▶ TASK PROMPT:
Everything from the line containing "CuCd (Pnma) |" through the line containing "LaZnSi (P-6m2) |" should be repeated exactly, and nothing else from the data.

▶ AVAILABLE DATA:
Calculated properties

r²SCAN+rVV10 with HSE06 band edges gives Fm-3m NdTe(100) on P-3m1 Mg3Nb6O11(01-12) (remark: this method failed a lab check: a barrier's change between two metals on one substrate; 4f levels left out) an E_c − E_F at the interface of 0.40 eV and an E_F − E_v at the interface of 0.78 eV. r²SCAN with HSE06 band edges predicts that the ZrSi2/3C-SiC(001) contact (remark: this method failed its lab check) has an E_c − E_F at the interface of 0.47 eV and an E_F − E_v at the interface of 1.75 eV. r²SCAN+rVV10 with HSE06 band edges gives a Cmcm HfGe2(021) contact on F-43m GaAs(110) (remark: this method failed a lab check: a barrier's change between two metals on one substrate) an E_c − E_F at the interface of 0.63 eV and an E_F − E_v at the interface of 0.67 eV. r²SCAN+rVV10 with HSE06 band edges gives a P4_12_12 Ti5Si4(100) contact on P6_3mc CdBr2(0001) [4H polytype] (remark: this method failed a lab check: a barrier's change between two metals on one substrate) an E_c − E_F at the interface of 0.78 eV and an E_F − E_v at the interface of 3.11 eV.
* * *
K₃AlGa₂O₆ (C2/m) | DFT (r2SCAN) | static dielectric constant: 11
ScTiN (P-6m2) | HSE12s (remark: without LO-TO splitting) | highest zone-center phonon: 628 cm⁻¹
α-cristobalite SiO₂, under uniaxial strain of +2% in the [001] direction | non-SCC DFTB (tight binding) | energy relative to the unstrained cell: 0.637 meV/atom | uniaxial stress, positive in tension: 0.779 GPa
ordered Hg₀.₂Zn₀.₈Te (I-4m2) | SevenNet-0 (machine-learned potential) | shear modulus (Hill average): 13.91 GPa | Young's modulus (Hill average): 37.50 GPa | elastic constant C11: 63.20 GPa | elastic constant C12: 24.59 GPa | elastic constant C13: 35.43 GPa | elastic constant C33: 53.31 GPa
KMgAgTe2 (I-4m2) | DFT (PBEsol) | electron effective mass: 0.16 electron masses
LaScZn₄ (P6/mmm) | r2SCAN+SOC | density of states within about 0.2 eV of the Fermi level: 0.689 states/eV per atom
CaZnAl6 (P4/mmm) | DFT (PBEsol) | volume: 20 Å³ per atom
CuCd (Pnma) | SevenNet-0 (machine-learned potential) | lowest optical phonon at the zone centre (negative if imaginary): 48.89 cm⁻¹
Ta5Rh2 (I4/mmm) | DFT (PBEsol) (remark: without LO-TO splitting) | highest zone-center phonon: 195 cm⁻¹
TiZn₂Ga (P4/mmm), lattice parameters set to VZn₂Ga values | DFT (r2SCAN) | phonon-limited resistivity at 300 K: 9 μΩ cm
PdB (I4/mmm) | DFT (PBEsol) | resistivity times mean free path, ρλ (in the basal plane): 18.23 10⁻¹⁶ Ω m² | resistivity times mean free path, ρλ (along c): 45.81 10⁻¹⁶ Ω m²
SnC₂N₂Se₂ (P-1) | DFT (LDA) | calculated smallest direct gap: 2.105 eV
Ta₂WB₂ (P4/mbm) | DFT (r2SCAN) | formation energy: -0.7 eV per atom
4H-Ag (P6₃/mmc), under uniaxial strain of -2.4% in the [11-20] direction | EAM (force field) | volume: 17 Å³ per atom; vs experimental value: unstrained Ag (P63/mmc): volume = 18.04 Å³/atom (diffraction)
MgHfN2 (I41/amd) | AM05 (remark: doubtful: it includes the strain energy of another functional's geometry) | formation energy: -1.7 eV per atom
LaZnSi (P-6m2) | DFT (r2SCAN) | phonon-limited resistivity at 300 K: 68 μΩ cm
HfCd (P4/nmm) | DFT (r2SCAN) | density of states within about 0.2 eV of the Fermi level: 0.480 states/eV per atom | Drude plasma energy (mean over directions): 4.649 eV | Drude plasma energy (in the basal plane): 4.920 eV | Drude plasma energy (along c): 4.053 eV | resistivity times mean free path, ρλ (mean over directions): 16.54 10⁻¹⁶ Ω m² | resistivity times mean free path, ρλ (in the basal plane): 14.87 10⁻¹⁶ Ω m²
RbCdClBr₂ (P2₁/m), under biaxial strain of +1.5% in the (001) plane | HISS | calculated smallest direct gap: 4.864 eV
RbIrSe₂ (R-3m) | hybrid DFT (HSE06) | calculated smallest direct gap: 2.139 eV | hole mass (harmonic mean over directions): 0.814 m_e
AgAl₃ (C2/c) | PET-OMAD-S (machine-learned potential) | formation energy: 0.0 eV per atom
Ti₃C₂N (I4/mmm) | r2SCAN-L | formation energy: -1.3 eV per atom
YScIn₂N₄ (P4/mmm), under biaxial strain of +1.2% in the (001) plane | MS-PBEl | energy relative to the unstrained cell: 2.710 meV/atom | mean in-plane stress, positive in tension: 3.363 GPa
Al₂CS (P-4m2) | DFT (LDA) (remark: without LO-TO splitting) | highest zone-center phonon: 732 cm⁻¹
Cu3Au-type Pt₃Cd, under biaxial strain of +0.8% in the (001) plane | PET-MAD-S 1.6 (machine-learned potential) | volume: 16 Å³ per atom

▶ ANSWER AREA:
CuCd (Pnma) | SevenNet-0 (machine-learned potential) | lowest optical phonon at the zone centre (negative if imaginary): 48.89 cm⁻¹
Ta5Rh2 (I4/mmm) | DFT (PBEsol) (remark: without LO-TO splitting) | highest zone-center phonon: 195 cm⁻¹
TiZn₂Ga (P4/mmm), lattice parameters set to VZn₂Ga values | DFT (r2SCAN) | phonon-limited resistivity at 300 K: 9 μΩ cm
PdB (I4/mmm) | DFT (PBEsol) | resistivity times mean free path, ρλ (in the basal plane): 18.23 10⁻¹⁶ Ω m² | resistivity times mean free path, ρλ (along c): 45.81 10⁻¹⁶ Ω m²
SnC₂N₂Se₂ (P-1) | DFT (LDA) | calculated smallest direct gap: 2.105 eV
Ta₂WB₂ (P4/mbm) | DFT (r2SCAN) | formation energy: -0.7 eV per atom
4H-Ag (P6₃/mmc), under uniaxial strain of -2.4% in the [11-20] direction | EAM (force field) | volume: 17 Å³ per atom; vs experimental value: unstrained Ag (P63/mmc): volume = 18.04 Å³/atom (diffraction)
MgHfN2 (I41/amd) | AM05 (remark: doubtful: it includes the strain energy of another functional's geometry) | formation energy: -1.7 eV per atom
LaZnSi (P-6m2) | DFT (r2SCAN) | phonon-limited resistivity at 300 K: 68 μΩ cm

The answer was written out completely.